To those who flew behind the round engines

Dave Abrahamson

Lieutenant
Joined
May 8, 2003
Messages
1,497
We gotta get rid of those turbines, they're ruining aviation and our
hearing...

A turbine is too simple minded, it has no mystery. The air travels
through it in a straight line and doesn't pick up any of the pungent
fragrance of engine oil or pilot sweat.

Anybody can start a turbine. You just need to move a switch from "OFF"
to "START" and then remember to move it back to "ON" after a while. My
PC is harder to start.

Cranking a round engine requires skill, finesse and style. You have to
seduce it into starting. It's like waking up a horny mistress. On some
planes, the pilots aren't even allowed to do it...

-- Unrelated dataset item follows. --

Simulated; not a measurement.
{"material": "amorphous Hf₅₆Sc₄₄ oxynitride with 6% N", "family": "amorphous high-κ oxides", "design": {"base": "Hf", "second": "Sc", "second_percent": 44, "third": null, "third_percent": 0, "fourth": null, "fourth_percent": 0, "nitrogen": 6}, "nominal_atomic_percent": {"Hf": 20.53, "N": 3.8, "O": 59.54, "Sc": 16.13}, "method": "One cell of this glass, which learned potentials quenched from the melt and DFT then relaxed. One cell's values scatter about the glass's. Springs kept the hot anions from pairing. So fast a quench leaves more disorder than a real glass has, and the composition may really crystallise or unmix. VASP then calculated the cells in r²SCAN+rVV10 at one k-point, without spin. A cell counts as relaxed if no force is over 0.15 eV/Å. A learned potential proposes how the ions follow a strain or a field, and directions in which it slides are pinned. That can leave one cell's modulus a fifth too high. The moduli are Voigt's averages, an upper bound. Neighbours are counted within 1.32 times the cation's usual distance to its three nearest anions, and their means are over the cations. The mean bond length averages each kind of bond's median. The formation energy is from the elements' crystals and molecules, whose runs had their own cutoff and k-meshes, with no correction. The electrons' responses are plain r²SCAN's. The spectrum is of independent electrons on a finer mesh, with the empty bands raised by HSE06's shift. Tauc's line is fitted where α is 30,000 to 200,000 per cm, and no gap is given where it ends well below the cells' lowest transitions. The index is at 633 nm, from ε∞ in a finite field, with that spectrum's dispersion.", "check_against_measurements": {"summary": "Against measurements on dense films and bulk glasses of oxides and oxynitrides, this method's mean error, and its root-mean-square error in a change, were: density 1% low and 5% (45 cases); Young's modulus 18% low and 21% (29 cases); index 1% high and 3% (34 cases); dielectric constant κ 3% low and 37% (76 cases); Tauc gap 13% low and 23% (31 cases, and 1 with no value). Over amorphous materials of all sorts, they were 1% high and 2% for 50 bond lengths, and 1% high and 13% for 53 coordination numbers. No formation energy or thermal conductivity was compared.", "properties": {"density": {"bar": "met", "least_change_taken_as_resolved": "12%"}, "Young's modulus": {"bar": "missed, with an error in a change of 21% (23% among films), against a bar of 11% and 64% for predicting no change", "least_change_taken_as_resolved": "26%"}, "refractive index": {"bar": "missed, with an error in a change of 4.1% among films, against a bar of 3.5% and 19% for predicting no change", "least_change_taken_as_resolved": "7%"}, "dielectric constant κ": {"bar": "missed, with an error in a change of 37% (45% among films), against a bar of 15% and 90% for predicting no change", "least_change_taken_as_resolved": "57%"}, "Tauc gap": {"bar": "missed, with an error in a change of 23%, against a bar of 9% and 39% for predicting no change", "least_change_taken_as_resolved": "26%"}, "mean bond length": {"bar": "missed, with an error in a change of 2.7% among films, against a bar of 2% and 22% for predicting no change", "least_change_taken_as_resolved": "4%"}, "mean coordination number": {"bar": "missed, with an error in a change of 13% (15% among films), against a bar of 10% and 69% for predicting no change", "least_change_taken_as_resolved": "17%"}}}, "atoms_in_the_cell": {"Hf": 21, "N": 4, "O": 60, "Sc": 16}, "density_g_per_cm3": 7.418, "youngs_modulus_gpa": 165.268, "mean_coordination": 6.27, "mean_bond_length_angstrom": 2.12, "formation_energy_ev_per_atom": -3.628, "static_dielectric_constant": 20.954, "refractive_index": 2.151, "tauc_gap_ev": 4.449, "bulk_modulus_gpa": 131.268, "shear_modulus_gpa": 64.049, "electronic_dielectric_constant": 4.462, "hse06_gap_between_levels_at_gamma_ev": 4.514, "failures": [], "structure_from_the_learned_potential": {"cubic_cell_side_angstrom": 10.716, "positions_angstrom": {"Hf": [[3.594, 3.568, 5.121], [3.427, 0.551, 3.303], [1.255, 2.836, 2.584], [5.663, 0.044, 7.086], [3.14, 1.622, 7.825], [7.936, 2.841, 1.167], [8.756, 10.472, 6.431], [4.138, 6.908, 5.087], [9.086, 3.496, 4.878], [6.451, 1.844, 4.008], [10.261, 5.56, 1.897], [5.027, 2.773, 10.241], [7.01, 5.632, 3.567], [1.052, 5.471, 4.57], [4.573, 7.66, 1.401], [2.862, 10.558, 0.318], [4.359, 4.588, 2.159], [10.623, 3.065, 7.738], [0.838, 0.979, 5.227], [0.594, 10.331, 8.701], [2.147, 4.617, 10.423]], "N": [[10.505, 4.2, 3.473], [5.0, 9.016, 5.746], [1.959, 0.909, 1.8], [2.737, 5.317, 5.908]], "O": [[2.128, 0.88, 9.424], [0.788, 3.952, 1.067], [8.629, 6.686, 2.833], [2.481, 7.847, 5.749], [3.783, 7.262, 3.213], [7.679, 3.585, 3.243], [5.001, 4.916, 4.211], [5.422, 0.127, 3.427], [6.254, 7.099, 4.68], [10.586, 6.533, 8.328], [10.569, 1.471, 3.391], [7.535, 0.933, 7.725], [8.185, 5.287, 5.275], [0.59, 6.19, 0.245], [5.781, 4.257, 8.996], [3.472, 5.91, 0.847], [5.855, 6.045, 1.956], [9.77, 1.776, 6.014], [7.255, 2.784, 5.637], [8.85, 7.222, 10.692], [6.409, 8.694, 2.237], [7.158, 2.185, 10.127], [5.176, 1.658, 8.364], [6.454, 9.105, 8.017], [10.376, 9.999, 5.32], [8.872, 4.568, 0.724], [1.579, 0.206, 7.012], [4.079, 0.987, 6.016], [7.725, 9.885, 0.102], [0.541, 4.124, 9.219], [0.007, 6.912, 5.689], [8.805, 4.079, 8.025], [7.034, 0.222, 5.328], [3.244, 8.489, 10.523], [10.194, 1.348, 8.684], [5.91, 3.502, 1.22], [4.834, 3.547, 6.651], [3.387, 3.335, 0.829], [3.968, 10.067, 8.114], [2.193, 10.269, 4.445], [4.917, 6.763, 7.322], [3.959, 9.701, 1.867], [1.74, 2.656, 6.737], [5.792, 7.886, 10.328], [8.201, 8.649, 5.533], [0.559, 6.85, 3.166], [2.669, 6.174, 8.95], [7.325, 1.201, 2.307], [4.688, 0.82, 0.212], [9.641, 9.321, 2.544], [9.429, 1.462, 0.659], [2.52, 4.42, 3.307], [3.263, 3.401, 9.039], [2.264, 2.115, 4.282], [4.6, 2.505, 3.514], [1.566, 8.598, 8.237], [0.78, 9.673, 10.669], [9.311, 9.68, 8.301], [10.566, 4.392, 6.078], [7.89, 6.778, 8.007]], "Sc": [[6.66, 7.589, 6.645], [6.062, 10.553, 1.384], [1.564, 6.807, 7.223], [6.372, 9.224, 4.29], [10.032, 8.235, 4.264], [6.785, 3.047, 7.681], [4.196, 4.958, 7.92], [1.45, 7.695, 10.046], [4.524, 8.22, 8.851], [8.45, 0.709, 9.632], [9.318, 5.96, 6.832], [8.27, 8.295, 1.53], [10.557, 0.208, 1.727], [7.713, 8.263, 9.399], [9.545, 5.483, 9.658], [3.046, 9.634, 6.212]]}}, "structure_relaxed_by_dft": {"cubic_cell_side_angstrom": 10.707, "positions_angstrom": {"Hf": [[3.593, 3.533, 5.141], [3.432, 0.537, 3.325], [1.27, 2.831, 2.568], [5.655, 0.058, 7.063], [3.14, 1.611, 7.83], [7.92, 2.849, 1.166], [8.745, 10.468, 6.428], [4.142, 6.881, 5.082], [9.099, 3.474, 4.868], [6.441, 1.844, 4.0], [10.251, 5.562, 1.89], [5.016, 2.771, 10.242], [6.998, 5.61, 3.582], [1.063, 5.472, 4.56], [4.568, 7.653, 1.393], [2.848, 10.536, 0.331], [4.35, 4.598, 2.171], [10.63, 3.064, 7.724], [0.837, 0.967, 5.211], [0.6, 10.326, 8.695], [2.144, 4.615, 10.415]], "N": [[10.504, 4.208, 3.46], [4.982, 9.023, 5.722], [1.939, 0.888, 1.82], [2.758, 5.294, 5.934]], "O": [[2.135, 0.871, 9.426], [0.791, 3.97, 1.068], [8.614, 6.678, 2.832], [2.469, 7.817, 5.723], [3.775, 7.205, 3.199], [7.677, 3.568, 3.236], [5.015, 4.895, 4.214], [5.426, 0.126, 3.421], [6.247, 7.089, 4.69], [10.584, 6.54, 8.327], [10.532, 1.49, 3.397], [7.529, 0.948, 7.715], [8.189, 5.271, 5.266], [0.584, 6.191, 0.234], [5.77, 4.259, 8.999], [3.464, 5.905, 0.839], [5.856, 6.043, 1.961], [9.77, 1.769, 6.025], [7.263, 2.777, 5.627], [8.848, 7.22, 10.673], [6.395, 8.687, 2.232], [7.134, 2.185, 10.118], [5.168, 1.658, 8.358], [6.444, 9.108, 7.999], [10.363, 9.985, 5.314], [8.864, 4.564, 0.716], [1.58, 0.22, 7.006], [4.081, 1.027, 5.986], [7.725, 9.881, 0.105], [0.546, 4.134, 9.202], [0.004, 6.903, 5.69], [8.81, 4.083, 8.012], [7.035, 0.218, 5.318], [3.241, 8.476, 10.515], [10.196, 1.352, 8.678], [5.899, 3.503, 1.229], [4.875, 3.557, 6.644], [3.367, 3.332, 0.85], [3.963, 10.079, 8.094], [2.18, 10.248, 4.454], [4.902, 6.776, 7.318], [3.951, 9.684, 1.876], [1.76, 2.659, 6.726], [5.793, 7.905, 10.318], [8.194, 8.639, 5.53], [0.559, 6.849, 3.159], [2.666, 6.169, 8.942], [7.317, 1.198, 2.293], [4.673, 0.821, 0.223], [9.615, 9.31, 2.554], [9.42, 1.481, 0.653], [2.525, 4.404, 3.33], [3.264, 3.391, 9.038], [2.259, 2.101, 4.269], [4.59, 2.498, 3.499], [1.595, 8.599, 8.21], [0.777, 9.664, 10.654], [9.3, 9.681, 8.306], [10.567, 4.382, 6.064], [7.887, 6.778, 8.002]], "Sc": [[6.654, 7.581, 6.644], [6.067, 10.547, 1.368], [1.56, 6.788, 7.219], [6.37, 9.21, 4.279], [10.009, 8.226, 4.269], [6.781, 3.053, 7.672], [4.188, 4.958, 7.91], [1.441, 7.685, 10.025], [4.513, 8.224, 8.846], [8.449, 0.728, 9.624], [9.308, 5.954, 6.821], [8.252, 8.273, 1.53], [10.525, 0.211, 1.744], [7.717, 8.281, 9.385], [9.519, 5.481, 9.645], [3.018, 9.592, 6.218]]}}, "run_times": ["melt and quench on the learned potential PET-MAD-S 1.6 (with VASP's single points, to correct its pressure), 6 runs (98 to 101 atoms): 7,917 to 12,209 s each on 4 vCPUs (AMD EPYC).", "r²SCAN+rVV10 relaxation in VASP, 6 runs (98 to 101 atoms): 301 to 2,395 s each on 16 vCPUs (AMD EPYC, Intel Xeon).", "r²SCAN response to a field in VASP, 4 runs (98 to 101 atoms): 1,084 to 4,711 s each on 16 vCPUs (AMD EPYC, Intel Xeon).", "r²SCAN+rVV10 force constants in VASP, 4 runs (98 to 101 atoms): 775 to 926 s each on 16 vCPUs (AMD EPYC, Intel Xeon).", "r²SCAN+rVV10 elastic constants in VASP, 6 runs (98 to 101 atoms): 1,376 to 3,049 s each on 16 vCPUs (AMD EPYC, Intel Xeon).", "HSE06 levels in VASP, 4 runs (98 to 101 atoms): 189 to 453 s each on 16 vCPUs (AMD EPYC, Intel Xeon).", "r²SCAN optical spectrum in VASP, 4 runs (98 to 101 atoms): 625 to 1,850 s each on 16 vCPUs (AMD EPYC, Intel Xeon)."]}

Turbines start by whining for a while, then give a lady-like poof and
start whining a little louder.

Round engines give a satisfying rattle-rattle, click-click, BANG, more
rattles, another BANG, a big macho FART or two, more clicks, a lot more
smoke and finally a serious low pitched roar. We like that. It's a GUY
thing...

When you start a round engine, your mind is engaged and you can
concentrate on the flight ahead. Starting a turbine is like flicking on
a ceiling fan: Useful, but, hardly exciting.

When you have started his round engine successfully your Crew Chief looks
up at you like he'd let you kiss his girl, too!

Turbines don't break or catch fire often enough, which leads to aircrew
boredom, complacency and inattention. A round engine at speed looks and
sounds like it's going to blow any minute. This helps concentrate the
mind!

Turbines don't have enough control levers or gauges to keep a pilot's
attention. There's nothing to fiddle with during long flights.

Turbines smell like a Boy Scout camp full of Coleman Lamps. Round
engines smell like God intended machines to smell.
 

JB

Honorary Moderator Emeritus
Joined
Mar 25, 2001
Messages
45,907
Re: To those who flew behind the round engines

8)
 

rottenray6402

Ensign
Joined
Jul 27, 2004
Messages
923
Re: To those who flew behind the round engines

I was trained to work on them in Naval Air. I was in a training squadron with S2-As built in the 40's. Needless to say we had a bazzilion jr officers learning to fly and sometimes they would backfire an engine so many times trying to start it that the aircraft would have to be grounded to check the heads. Aw, the good old days!
 

JB

Honorary Moderator Emeritus
Joined
Mar 25, 2001
Messages
45,907
Re: To those who flew behind the round engines

Lost a good part of my hearing spending about 2500 hours in a big iron bird with four fans on four R2800s.

I can still identify an R2800 just by the sounds. . . those wonderful, throaty roars and that "brump brump" at idle. :)
 

JB

Honorary Moderator Emeritus
Joined
Mar 25, 2001
Messages
45,907
Re: To those who flew behind the round engines

R6D, Techno, AKA C118, AKA DC6B.

R6D was the transport my squadron flew. R2800 is the Pratt & Whitney engine they used four of.
 

Dave Abrahamson

Lieutenant
Joined
May 8, 2003
Messages
1,497
Re: To those who flew behind the round engines

One of these behemoths!

pr-2800.jpg


An 18 cylinder radial putting out about 2500 HP!!